The proof is by exhibiting a new homotopy from the given ones, but a rectangular diagram is first drawn (see here and here for pictures)
I have seen diagrams like this used to illustrate homotopies elsewhere, but I do not understand how to interpret them. What is the connection between the formula and the diagram? How can one be seen from the other? How can I prove the stated identities in the second picture? Any help or references are welcome
 A: A homotopy between paths is just a map out of $[0,1]^2$ satisfying some properties. The labels on these diagrams say, what values the map takes in the target space $X$.
Let’s discuss the second square in your second image. By convention we treat the $x$-component as path-parameter and the $y$-component as homotopy-parameter. We want that the homotopy preserves endpoints. This means that no matter where in the homotopy-parameter we are we want the path to start at $x_0$ and end in $x_1$. This is the reason why the left and right edge of the square are labeled as such. In explicit formulas we want: $H(0,y) = x_0$ and $H(1,y)=x_1$.
The second condition in this example is that it should be a homotopy from $c_{x_1}\ast\gamma$ to $\gamma$. This is why the bottom and top edges are labeled as such. In formulas $H(x,0) = c_{x_1}\ast\gamma(x)$ and $H(x,1)=\gamma(x)$.
Now the obvious question is what do we do at an arbitrary point $(x,y)$? One sensible thing would be that when fixing the homotopy-parameter $y$ we get the path which traverses $\gamma$ in the interval $[0,\frac{1}{2} + y\frac{1}{2}]$ and then traverses the constant path $c_{x_1}$ the remaining $[\frac{1}2+y\frac{1}2,1]$. This is what the diagonal line is representing with the label $x_1$ reminding us, that (at least for fixed $y$) the paths are compatible at this line.

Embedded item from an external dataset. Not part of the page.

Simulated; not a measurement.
{"material": "amorphous Tm₀.₈Nb₀.₂O₁.₇ on InP", "family": "amorphous insulators on silicon, germanium and other cubic channels", "design": {"channel": "InP", "host": "Tm", "guest": "Nb", "share": 0.2, "nitrogen": 0}, "what": "one cell of amorphous Tm₀.₈Nb₀.₂O₁.₇", "formula": "Nb7Tm29O61", "method": "Quenched from the melt with the learned potential PET-MAD, which also gave the vibrations, and relaxed with its cell in r²SCAN (our DFT code). The gap with vibrations is from one snapshot, so its difference from the gap at rest is noisy. A gap is at Γ. It passes over one filled level for every 20 anions, and up to as many empty ones that are spread over fewer than ten atoms. The optical permittivity is from r²SCAN in VASP.", "check_against_measurements": {"summary": "This method failed its check, against internal photoemission from one group on 12 channels and photoemission from seven groups on silicon. Between channels, a change in the insulator's conduction edge over the channel's valence edge was 0.68 eV off (root mean square), where 0.5 was allowed and predicting no change gives 0.70. A change of insulator was 0.69 eV off for electrons, against 0.64, and 0.87 for holes, against 0.92. Without silica, both were about twice as far off as predicting no change. Against internal photoemission, the conduction edges of insulators other than silica lay 0.5 eV too low on silicon, on average, and 0.5 eV too high on germanium. Barriers for holes were 0.7 eV too high on average, and Al₂O₃'s and HfO₂'s on silicon 0.9 to 2.3 eV too high. Nine of the alloy channels weren't compared, SiGe among them. The channel's gap, which the barrier for electrons subtracts, is unchecked, as are the density, the permittivity and the bonds.", "properties": {}}, "known_limit": "Where our DFT code holds a lanthanide's 4f shell in the core, it uses pslibrary's PAW files with an added f projector. That projector was set by agreement with VASP, so a repeat in VASP isn't wholly independent.", "caveats": ["The learned potential treated Tm as Lu. DFT has Tm with its 4f shell in the core, so the edges leave out any 4f levels.", "By our own rule, a cell is partly crystallised if its cations' strongest Bragg peak is over half a perfect crystal's. Glassy ones have 0.15 to 0.4 of it, and some lie between.", "The hybrid's gaps of these glasses can miss those of real films by about 2 eV either way. Silica's is 9.9 eV against a measured 8.9 (Afanas'ev and Stesmans, 2000)."], "quench_ps": 15.0, "partly_crystallised": false, "density_g_cm3": 8.074, "optical_permittivity_zz": 3.978, "gap_ev": {"r2scan": 3.71, "hse06": 4.782, "dielectric_dependent_pbe0": 5.548, "dielectric_dependent_pbe0_with_vibrations": 5.115}, "cations": {"Nb": {"anions_around": 6.0, "median_bond_angstrom": 1.982}, "Tm": {"anions_around": 6.345, "median_bond_angstrom": 2.249}}, "largest_force_left_ev_angstrom": 0.014, "structure_from_learned_potential": {"lattice_angstrom": [[11.058, 0.0, 0.0], [0.0, 11.058, 0.0], [0.0, 0.0, 11.058]], "sites_fractional": [["Tm", 0.3671, 0.1489, 0.8166], ["O", 0.3521, 0.9295, 0.6643], ["Tm", 0.9865, 0.5388, 0.7014], ["O", 0.0976, 0.9059, 0.6298], ["O", 0.2227, 0.3807, 0.4479], ["O", 0.7031, 0.1752, 0.8396], ["Tm", 0.7001, 0.0177, 0.4244], ["Nb", 0.0192, 0.7974, 0.4922], ["Tm", 0.3304, 0.4939, 0.781], ["Tm", 0.1838, 0.6718, 0.0052], ["Tm", 0.6713, 0.5118, 0.1193], ["Tm", 0.4472, 0.7838, 0.5753], ["Tm", 0.8679, 0.2488, 0.1889], ["O", 0.5254, 0.1326, 0.1845], ["O", 0.4838, 0.3668, 0.402], ["O", 0.1224, 0.8454, 0.9365], ["Tm", 0.9557, 0.5052, 0.0396], ["O", 0.5466, 0.7204, 0.106], ["Nb", 0.4119, 0.0523, 0.2862], ["O", 0.2749, 0.0847, 0.1748], ["O", 0.8728, 0.4571, 0.2075], ["O", 0.0054, 0.1881, 0.5546], ["O", 0.2329, 0.7863, 0.162], ["O", 0.8465, 0.1182, 0.0417], ["Tm", 0.7309, 0.7599, 0.6141], ["O", 0.6327, 0.7566, 0.8692], ["Tm", 0.8384, 0.7267, 0.8944], ["Tm", 0.0248, 0.8108, 0.2056], ["O", 0.9196, 0.3581, 0.7303], ["Tm", 0.9343, 0.0247, 0.6632], ["O", 0.7678, 0.1036, 0.5927], ["O", 0.0805, 0.66, 0.5682], ["O", 0.9121, 0.4534, 0.4674], ["O", 0.4174, 0.9249, 0.1417], ["O", 0.3538, 0.8165, 0.9393], ["Tm", 0.9568, 0.9777, 0.9627], ["O", 0.0534, 0.6354, 0.1316], ["O", 0.9953, 0.323, 0.0155], ["O", 0.0483, 0.2222, 0.2381], ["O", 0.8784, 0.8257, 0.0631], ["Tm", 0.6511, 0.5185, 0.772], ["O", 0.8176, 0.633, 0.7253], ["O", 0.6563, 0.9314, 0.0609], ["O", 0.2719, 0.3343, 0.1193], ["Nb", 0.5288, 0.8383, 0.9703], ["O", 0.4964, 0.4386, 0.1464], ["O", 0.7662, 0.2084, 0.3583], ["Nb", 0.2507, 0.9428, 0.0644], ["O", 0.1135, 0.8852, 0.3871], ["O", 0.5713, 0.6512, 0.6462], ["Tm", 0.3912, 0.2683, 0.5287], ["O", 0.6779, 0.4112, 0.6139], ["O", 0.3744, 0.9091, 0.3927], ["O", 0.6095, 0.9052, 0.5785], ["O", 0.7343, 0.6482, 0.4606], ["O", 0.5981, 0.8686, 0.3072], ["O", 0.3058, 0.6803, 0.6921], ["Tm", 0.2427, 0.998, 0.5244], ["O", 0.1588, 0.458, 0.6826], ["O", 0.5267, 0.1159, 0.4082], ["O", 0.8282, 0.9274, 0.2837], ["O", 0.0839, 0.9839, 0.1157], ["Tm", 0.228, 0.8355, 0.7706], ["O", 0.2404, 0.0543, 0.9344], ["Tm", 0.6187, 0.0586, 0.7142], ["Tm", 0.8197, 0.2935, 0.5521], ["Tm", 0.1113, 0.2715, 0.7201], ["O", 0.7627, 0.6702, 0.2084], ["Nb", 0.8352, 0.5537, 0.3563], ["Tm", 0.8657, 0.2512, 0.888], ["O", 0.6989, 0.3086, 0.1033], ["Tm", 0.253, 0.5458, 0.5246], ["O", 0.5205, 0.9972, 0.8834], ["Tm", 0.628, 0.1326, 0.0136], ["O", 0.2968, 0.5275, 0.9718], ["Nb", 0.3976, 0.3853, 0.0224], ["O", 0.4887, 0.1803, 0.6724], ["O", 0.0204, 0.6114, 0.8806], ["Tm", 0.1219, 0.2376, 0.4054], ["O", 0.2428, 0.1604, 0.6367], ["O", 0.2911, 0.1376, 0.3965], ["O", 0.9975, 0.1259, 0.822], ["O", 0.404, 0.4523, 0.6083], ["O", 0.8626, 0.8975, 0.8003], ["O", 0.6803, 0.4715, 0.3254], ["Tm", 0.4198, 0.7646, 0.2601], ["O", 0.4623, 0.2344, 0.9676], ["O", 0.5014, 0.4633, 0.8768], ["O", 0.4057, 0.6546, 0.4285], ["Tm", 0.564, 0.5151, 0.4897], ["Tm", 0.1469, 0.207, 0.0755], ["Nb", 0.723, 0.8354, 0.1926], ["O", 0.7772, 0.539, 0.9565], ["O", 0.8735, 0.8763, 0.5344], ["O", 0.9561, 0.6993, 0.3615], ["O", 0.2624, 0.308, 0.849], ["Tm", 0.5963, 0.2849, 0.284]]}, "structure_after_r2scan": {"lattice_angstrom": [[11.229, 0.081, -0.316], [0.081, 10.853, -0.042], [-0.316, -0.042, 11.021]], "sites_fractional": [["Tm", 0.372, 0.1381, 0.8048], ["O", 0.3512, 0.9416, 0.6603], ["Tm", 0.987, 0.5427, 0.7048], ["O", 0.0985, 0.9331, 0.6243], ["O", 0.2275, 0.3972, 0.4373], ["O", 0.7039, 0.1817, 0.8477], ["Tm", 0.7008, 0.0173, 0.4202], ["Nb", 0.0193, 0.8111, 0.4945], ["Tm", 0.3435, 0.5013, 0.7791], ["Tm", 0.1653, 0.6517, 0.0054], ["Tm", 0.6219, 0.5178, 0.0579], ["Tm", 0.4514, 0.7944, 0.5753], ["Tm", 0.864, 0.2443, 0.2029], ["O", 0.5288, 0.1278, 0.1815], ["O", 0.4808, 0.381, 0.3891], ["O", 0.1246, 0.8288, 0.9273], ["Tm", 0.9255, 0.5155, 0.0827], ["O", 0.5476, 0.7075, 0.1125], ["Nb", 0.4122, 0.0573, 0.2787], ["O", 0.2783, 0.0793, 0.153], ["O", 0.9103, 0.437, 0.2602], ["O", 0.9947, 0.2038, 0.5623], ["O", 0.2374, 0.7833, 0.1534], ["O", 0.8441, 0.1181, 0.0477], ["Tm", 0.7385, 0.7672, 0.6035], ["O", 0.631, 0.7318, 0.888], ["Tm", 0.8358, 0.7194, 0.8943], ["Tm", 0.0329, 0.8138, 0.2069], ["O", 0.9272, 0.3621, 0.7375], ["Tm", 0.9333, 0.0398, 0.6645], ["O", 0.7649, 0.1163, 0.5931], ["O", 0.0834, 0.6851, 0.5914], ["O", 0.9185, 0.4858, 0.5104], ["O", 0.4225, 0.9192, 0.1302], ["O", 0.3616, 0.8021, 0.9335], ["Tm", 0.9411, 0.9785, 0.9599], ["O", 0.0595, 0.6303, 0.1513], ["O", 0.9785, 0.3306, 0.0452], ["O", 0.0417, 0.1937, 0.2614], ["O", 0.8848, 0.8159, 0.0637], ["Tm", 0.6528, 0.524, 0.7674], ["O", 0.816, 0.6341, 0.7204], ["O", 0.6603, 0.9198, 0.0692], ["O", 0.2573, 0.3177, 0.1163], ["Nb", 0.5275, 0.8336, 0.9706], ["O", 0.4846, 0.4206, 0.1409], ["O", 0.7628, 0.193, 0.3558], ["Nb", 0.2546, 0.9317, 0.0475], ["O", 0.1185, 0.8869, 0.3874], ["O", 0.5805, 0.6621, 0.6396], ["Tm", 0.3967, 0.2764, 0.5149], ["O", 0.6728, 0.4086, 0.6184], ["O", 0.3806, 0.9143, 0.3829], ["O", 0.6114, 0.913, 0.5753], ["O", 0.7228, 0.6634, 0.4392], ["O", 0.604, 0.8596, 0.3046], ["O", 0.3184, 0.6869, 0.6882], ["Tm", 0.245, 0.0044, 0.5104], ["O", 0.1641, 0.465, 0.6849], ["O", 0.5249, 0.1258, 0.4054], ["O", 0.8286, 0.9128, 0.2822], ["O", 0.0878, 0.9834, 0.0968], ["Tm", 0.2281, 0.8442, 0.7662], ["O", 0.254, 0.0182, 0.8975], ["Tm", 0.6265, 0.0671, 0.7108], ["Tm", 0.812, 0.3063, 0.5399], ["Tm", 0.112, 0.2769, 0.7269], ["O", 0.7722, 0.6345, 0.1884], ["Nb", 0.8394, 0.5503, 0.3706], ["Tm", 0.8599, 0.2761, 0.8948], ["O", 0.7005, 0.32, 0.1084], ["Tm", 0.2554, 0.5607, 0.5238], ["O", 0.5314, 0.9878, 0.8777], ["Tm", 0.6342, 0.1291, 0.0165], ["O", 0.297, 0.5206, 0.9683], ["Nb", 0.373, 0.3632, 0.02], ["O", 0.4853, 0.1813, 0.6674], ["O", 0.0013, 0.6006, 0.9013], ["Tm", 0.1207, 0.2513, 0.4257], ["O", 0.2332, 0.1807, 0.6085], ["O", 0.2915, 0.1455, 0.3797], ["O", 0.9956, 0.1335, 0.8368], ["O", 0.4102, 0.4598, 0.6064], ["O", 0.8507, 0.8974, 0.7935], ["O", 0.7126, 0.4343, 0.3766], ["Tm", 0.4211, 0.7608, 0.255], ["O", 0.4623, 0.2229, 0.9633], ["O", 0.5156, 0.4779, 0.8904], ["O", 0.4054, 0.6616, 0.4287], ["Tm", 0.5664, 0.5218, 0.4862], ["Tm", 0.1186, 0.192, 0.0983], ["Nb", 0.7231, 0.813, 0.1975], ["O", 0.7736, 0.5147, 0.9407], ["O", 0.8725, 0.8913, 0.5295], ["O", 0.9583, 0.7036, 0.3685], ["O", 0.2764, 0.3074, 0.8451], ["Tm", 0.5942, 0.292, 0.2788]]}, "run_times": ["r²SCAN and HSE06 on the channel's crystal in our DFT code (8 atoms): 28 s on 16 vCPUs (AMD EPYC).", "melt, quench and vibrations of the glass with PET-MAD, 6 runs (97 atoms): 1,325 to 2,399 s each on 4 vCPUs (AMD EPYC, Intel Xeon).", "r²SCAN relaxation of the glass in our DFT code, 6 runs (97 atoms): 447 to 767 s each on 16 vCPUs (AMD EPYC, Intel Xeon).", "levels of the glass in our DFT code, once with HSE06 and twice with dielectric-dependent PBE0, 6 runs (97 atoms): 225 to 471 s each on 16 vCPUs (AMD EPYC, Intel Xeon).", "melt and quench of the insulator on the channel with PET-MAD, 10 runs (235 atoms): 542 to 2,800 s each on 16 vCPUs (AMD EPYC, Intel Xeon).", "r²SCAN relaxation of the stack in our DFT code, 10 runs (235 atoms): 263 to 876 s each on 16 vCPUs (AMD EPYC, Intel Xeon)."]}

This discussion leads us to the formula
$$H(x,y) = \left \{\begin{array}{ll}
\gamma((2-y)x) & x \leq \frac{1}2 + y \frac{1}2\\
c_{x_1}((2-y)x) & \text{else}
\end{array}\right.$$
which I hope I did not mess up.
To get explicit formulas out of the homotopy diagrams is a bit cumbersome, mostly because it involves making case distinctions and annoying reparametrizations. I do not know of a general recipe besides the fact that it usually is a matter of linear interpolations. The point of these diagrams is however that they make rather clear that one can find a homotopy. The idea of above homotopy is: take the identity homotopy of $\gamma$ and the identity homotopy of $c_{x_1}$, glue them together along $x_1$ and reparametrize such that the domain is the unit square.